If someone could be as detailed as possible can you explain me the error in a simple operation such as the following?

float result = valA * 0.587f + valB * 0.331f;


If I knew the uncertainty of a float type variable this error could be simply calculated with this formulas, right?

The number 1.19e-07 is the difference from 1.0 to the next larger representable floating point number. Single precision floating numbers have the form $x = ± 2^k m$, where k is a small integer, and 1 ≤ m < 2 is a multiple of $2^{-23}$.

If you calculate a result x, and $2^k ≤ x < 2^{k+1}$, then x will be rounded to the nearest multiple of $2^{k-23}$, with a rounding error up to $2^{k-24}$.

Don't think of floating-point arithmetic to have "uncertainty". It gives a perfectly fine well-defined result, just not the one you might have wanted.

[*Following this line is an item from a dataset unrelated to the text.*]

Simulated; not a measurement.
{"formula": "AuSnAs", "space_group": "C2", "property": "Seebeck coefficient against doping and temperature", "of": {"carriers": "electrons"}, "method": {"name": "Boltzmann equation at a constant relaxation time, on HSE06's bands with spin–orbit coupling, as our own script fitted them to its levels and r²SCAN's", "program": "The DFT code and BoltzTraP2 26.3.1", "known_error": "In our tests on five undoped semimetals at 300 K, it had the wrong sign in two, and missed the measured coefficients by 8 to 79 μV/K, while it gave another, Fe₂VAl, a false gap of about 1 eV. In later tests with the DFT code on ScAs and WSi₂, whose bands overlap by over 1 eV, it had the right signs, and missed their small coefficients by up to 7 μV/K. In our tests on 16 doped crystals with gaps under 1 eV in r²SCAN, it missed 66 measured coefficients by 20 μV/K in the median, and nine in ten by under 70."}, "notes": ["BoltzTraP2 interpolated the bands from 609 k-points that symmetry leaves distinct, and misses further points near the edges by about 3 meV.", "Each mass is that of one parabolic band with as many electrons and the same conductivity or Seebeck coefficient. Those are of the electrons alone, and count the undoped crystal's own among them.", "The values without an axis are for grains of all orientations side by side. In so low a symmetry the axes are the conductivity's principal ones, which are found anew at each doping and temperature.", "While one sign of carrier conducts, the coefficient depends on how the relaxation time changes with energy, and not on its length. The second set of values has scattering in proportion to the density of states, which in doped crystals missed measurements by more, nearly always falling short, and sometimes had the wrong sign.", "Doping only moves the Fermi level in the static crystal's bands, which is crude at 10²¹ per cm³. Phonon drag and polarons are left out, and whether the crystal can be so doped or so heated isn't calculated."], "caution": "Some of these results are doubtful; see the notes after them.", "values": {"net_doping_per_cm3": [1e+18, 1e+19, 1e+20, 1e+21], "seebeck_coefficient_microvolt_per_K": {"300 K": [-347, -241, -121, -41], "600 K": [-78, -247, -205, -77], "900 K": [-38, -91, -231, -106]}, "seebeck_coefficient_with_scattering_by_density_of_states_microvolt_per_K": {"300 K": [-188, -122, -32, -17], "600 K": [57, -54, -85, -37], "900 K": [50, 30, -86, -58]}, "seebeck_coefficient_by_axis_microvolt_per_K": {"best conducting": {"300 K": [-334, -237, -121, -45], "600 K": [-7, -216, -208, -82], "900 K": [20, -37, -227, -112]}, "second": {"300 K": [-380, -254, -124, -33], "600 K": [-161, -286, -203, -66], "900 K": [-100, -148, -233, -97]}, "third": {"300 K": [-318, -222, -109, -49], "600 K": [-181, -254, -200, -86], "900 K": [-160, -188, -239, -114]}}, "conductivity_over_relaxation_time_1e18_per_ohm_m_s": {"300 K": [0.17, 1.5, 13, 85], "600 K": [1.2, 1.8, 11, 81], "900 K": [4.5, 4.6, 11, 77]}, "conductivity_over_relaxation_time_by_axis_1e18_per_ohm_m_s": {"best conducting": {"300 K": [0.26, 2.1, 19, 130], "600 K": [2.1, 2.6, 16, 120], "900 K": [7.7, 7.6, 16, 120]}, "second": {"300 K": [0.18, 1.6, 16, 95], "600 K": [1.2, 1.9, 14, 89], "900 K": [4.3, 4.6, 12, 83]}, "third": {"300 K": [0.082, 0.66, 5.0, 32], "600 K": [0.44, 0.69, 4.3, 31], "900 K": [1.4, 1.5, 4.1, 30]}}, "undoped_seebeck_coefficient_microvolt_per_K": {"300 K": -59, "600 K": -48, "900 K": -32}, "undoped_seebeck_coefficient_with_scattering_by_density_of_states_microvolt_per_K": {"300 K": 100, "600 K": 69, "900 K": 52}, "undoped_seebeck_coefficient_by_axis_microvolt_per_K": {"best conducting": {"300 K": 15, "600 K": 25, "900 K": 26}, "second": {"300 K": -156, "600 K": -133, "900 K": -94}, "third": {"300 K": -131, "600 K": -166, "900 K": -156}}, "undoped_conductivity_over_relaxation_time_1e18_per_ohm_m_s": {"300 K": 0.084, "600 K": 1.2, "900 K": 4.5}, "undoped_conductivity_over_relaxation_time_by_axis_1e18_per_ohm_m_s": {"best conducting": {"300 K": 0.14, "600 K": 2.1, "900 K": 7.7}, "second": {"300 K": 0.076, "600 K": 1.2, "900 K": 4.3}, "third": {"300 K": 0.039, "600 K": 0.43, "900 K": 1.4}}, "undoped_carriers_of_each_sign_per_cm3": {"300 K": 2.9e+17, "600 K": 5.1e+18, "900 K": 2.2e+19}, "fermi_level_above_the_conduction_band_bottom_eV": {"300 K": [-0.04, 0.02, 0.12, 0.31], "600 K": [-0.09, -0.05, 0.08, 0.3], "900 K": [-0.11, -0.09, 0.02, 0.28]}, "conductivity_mass_in_electron_masses": {"300 K": [0.19, 0.19, 0.21, 0.33], "600 K": [0.23, 0.23, 0.25, 0.35], "900 K": [0.27, 0.27, 0.28, 0.37]}, "seebeck_mass_in_electron_masses": {"300 K": [0.55, 0.63, 0.98, 1.4], "600 K": [0.94, 0.96, 1.1, 1.3], "900 K": [1.1, 1.1, 1.2, 1.3]}, "highest_power_factor_over_relaxation_time_1e10_W_per_m_K2_s": {"300 K": 21, "600 K": 59, "900 K": 96}, "doping_at_that_power_factor_per_cm3": {"300 K": 2e+20, "600 K": 4e+20, "900 K": 5e+20}, "seebeck_coefficient_at_that_power_factor_microvolt_per_K": {"300 K": -90, "600 K": -130, "900 K": -146}, "with_a_coefficient_of_at_least_100_microvolt_per_K": {"highest_power_factor_over_relaxation_time_1e10_W_per_m_K2_s": {"300 K": 21}, "doping_at_that_power_factor_per_cm3": {"300 K": 2e+20}, "seebeck_coefficient_at_that_power_factor_microvolt_per_K": {"300 K": -100}}, "gap_of_these_bands_eV": 0.14}, "structure": {"cell": {"a": 7.598, "b": 6.555, "c": 6.638, "beta": 117.62}, "sites": [["Au", "4c", 0.2458, 0, 0.2641], ["Sn", "4c", 0.2072, 0.3724, 0.087], ["As", "4c", 0.1818, 0.142, 0.5786]], "relaxed_in": "r²SCAN+rVV10", "starting_structure": "a calculated one, made by putting other elements into a structure from the Materials Project or the Crystallography Open Database and relaxing it with the learned potential PET-OMat"}, "ground_state": {"method": "r²SCAN+rVV10", "program": "dft", "energy_above_hull_meV_per_atom": 24, "magnetic_order": "none"}, "notes_on_the_results": {"notes": ["The bands are r²SCAN's, corrected by a fit to HSE06's own levels at 45 k-points. Near the edges the fit misses a point that is left out of it by about 8 meV, on average.", "The bands have a gap of 0.14 eV, against a gap of 0.04 eV in r²SCAN with spin–orbit coupling. A narrow gap or an overlap can change much with the method, and these results with it. HSE06 was made self-consistent on a thin k-mesh, which can widen a narrow gap by about 0.05 eV.", "Within 0.3 eV of their bottom, the conduction bands have minima at a point near k = (0.26, 0.62, −0.47) (4 valleys, in one spin–orbit branch), at a point near k = (0.26, 0.62, −0.45) (4 valleys, in one spin–orbit branch, 0.06 eV higher), at a point near k = (0.35, 0.42, −0.53) (4 valleys, in one spin–orbit branch, 0.06 eV higher), at a point near k = (0.17, 0, 0.1) (2 valleys, in one spin–orbit branch, 0.10 eV higher) and further off at other points. Here k is in the reciprocal axes of the conventional cell. Valleys with a barrier of under 15 meV between them count as one. Where the coupling parts the spins, a valley that is named for a point may lie beside it.", "If the real crystal has a gap, even HSE06 may leave it too narrow or closed, since the structure was relaxed without one, which can move the bonds that set it.", "The undoped crystal's own electrons and holes change the coefficient by 10 μV/K or more up to 10¹⁸ per cm³ at 300 K, up to 10¹⁹ at 600 K and up to 10²⁰ at 900 K, and the second set's often at heavier doping and lower temperature too. Those values hang on the gap, and on giving electrons and holes the same relaxation time.", "The undoped values hang on the gap, and the coefficient above all on the assumption that electrons and holes have the same relaxation time. At 300, 600 and 900 K the two sets disagree even in its sign, so the bands alone don't settle it.", "The highest power factor is sought among the dopings of 10¹⁷ to 10²¹ per cm³ that give the coefficient the carriers' own sign, and leave the Fermi level within 0.5 eV of the gap. At 300 K its coefficient is under 100 μV/K in size, so the carriers' own conduction of heat would leave a poor thermoelectric.", "The remaining notes are on the crystal's structure and ground state.", "The crystal lies 24 meV per atom above another structure of this formula, one from our own calculations in space group P2_13.", "The ground state's bands, in r²SCAN+rVV10, touch or overlap only slightly, and that functional can close a real gap."]}, "run_times": {"this_property": ["r²SCAN single point, 2 runs (6 atoms): 9 s (60 k-points) and 18 s (240 k-points) on 4 vCPUs (AMD EPYC).", "r²SCAN single point with band energies (6 atoms, 144 k-points, bands at 238 k-points): 13 s on 16 vCPUs (AMD EPYC).", "r²SCAN single point with band energies, 3 runs (6 atoms, 144 k-points): from 16 s (bands at 34 k-points) to 23 s (bands at 83 k-points) on 4 vCPUs (AMD EPYC), summing to 57 s.", "r²SCAN+SOC single point with band energies, 8 runs (6 atoms, 147 k-points): from 14 s (bands at 13 k-points) to 34 s (bands at 151 k-points) on 16 vCPUs (AMD EPYC), summing to 3.2 min.", "Gaussian-process model of a hybrid's correction to the bands, 3 runs: 2 s each on 4 vCPUs (AMD EPYC), summing to 6 s.", "HSE06+SOC single point with band energies, 2 runs (6 atoms, 32 k-points, light settings): 69 s (bands at 14 k-points) and 93 s (bands at 18 k-points) on 16 vCPUs (AMD EPYC).", "BoltzTraP2, band interpolation and Boltzmann transport (6 atoms, 10 bands, 609 irreducible k-points): 10 s on 4 vCPUs (AMD EPYC).", "BoltzTraP2, band interpolation and search for valleys (6 atoms, 10 bands, 609 irreducible k-points): 5 s on 4 vCPUs (AMD EPYC).", "Together these used 1.8 vCPU-hours."]}}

As far as your table is concerned, it doesn't make any sense to me, but I am very confident that there is no square root involved when you try to find upper bounds for floating point errors.

To analyse floating point errors: Multiplication and division may add the relative errors of their inputs, and then another rounding error is added (unless you can prove the result is exact, for example multiplying by 2.0). Addition and subtraction may add the absolute errors of their inputs, and then another rounding error is added (unless you can prove the result is exact, for example subtracting x-y where x/2 ≤ y ≤ 2x.

For tightest bounds, you analyse the error depending on the input values, and you can also improve the error by arranging operations in the right order.

The important thing to consider is than when using floating point numbers, everything is approximate. When you multiply x by 0.587, you don't actually multiply by 0.587, but by some other number within epsilon of 0.587. Usually the epsilon errors accumulate very slowly, but in specific cases even simple operations can yield answers with no significant bits in the result. Most code simply ignores the possibility, and the IEEE standard is designed to make that as OK as possible.

If you really need a bound on the error, you need a course in numerical analysis before you even start to look at your particular algorithms.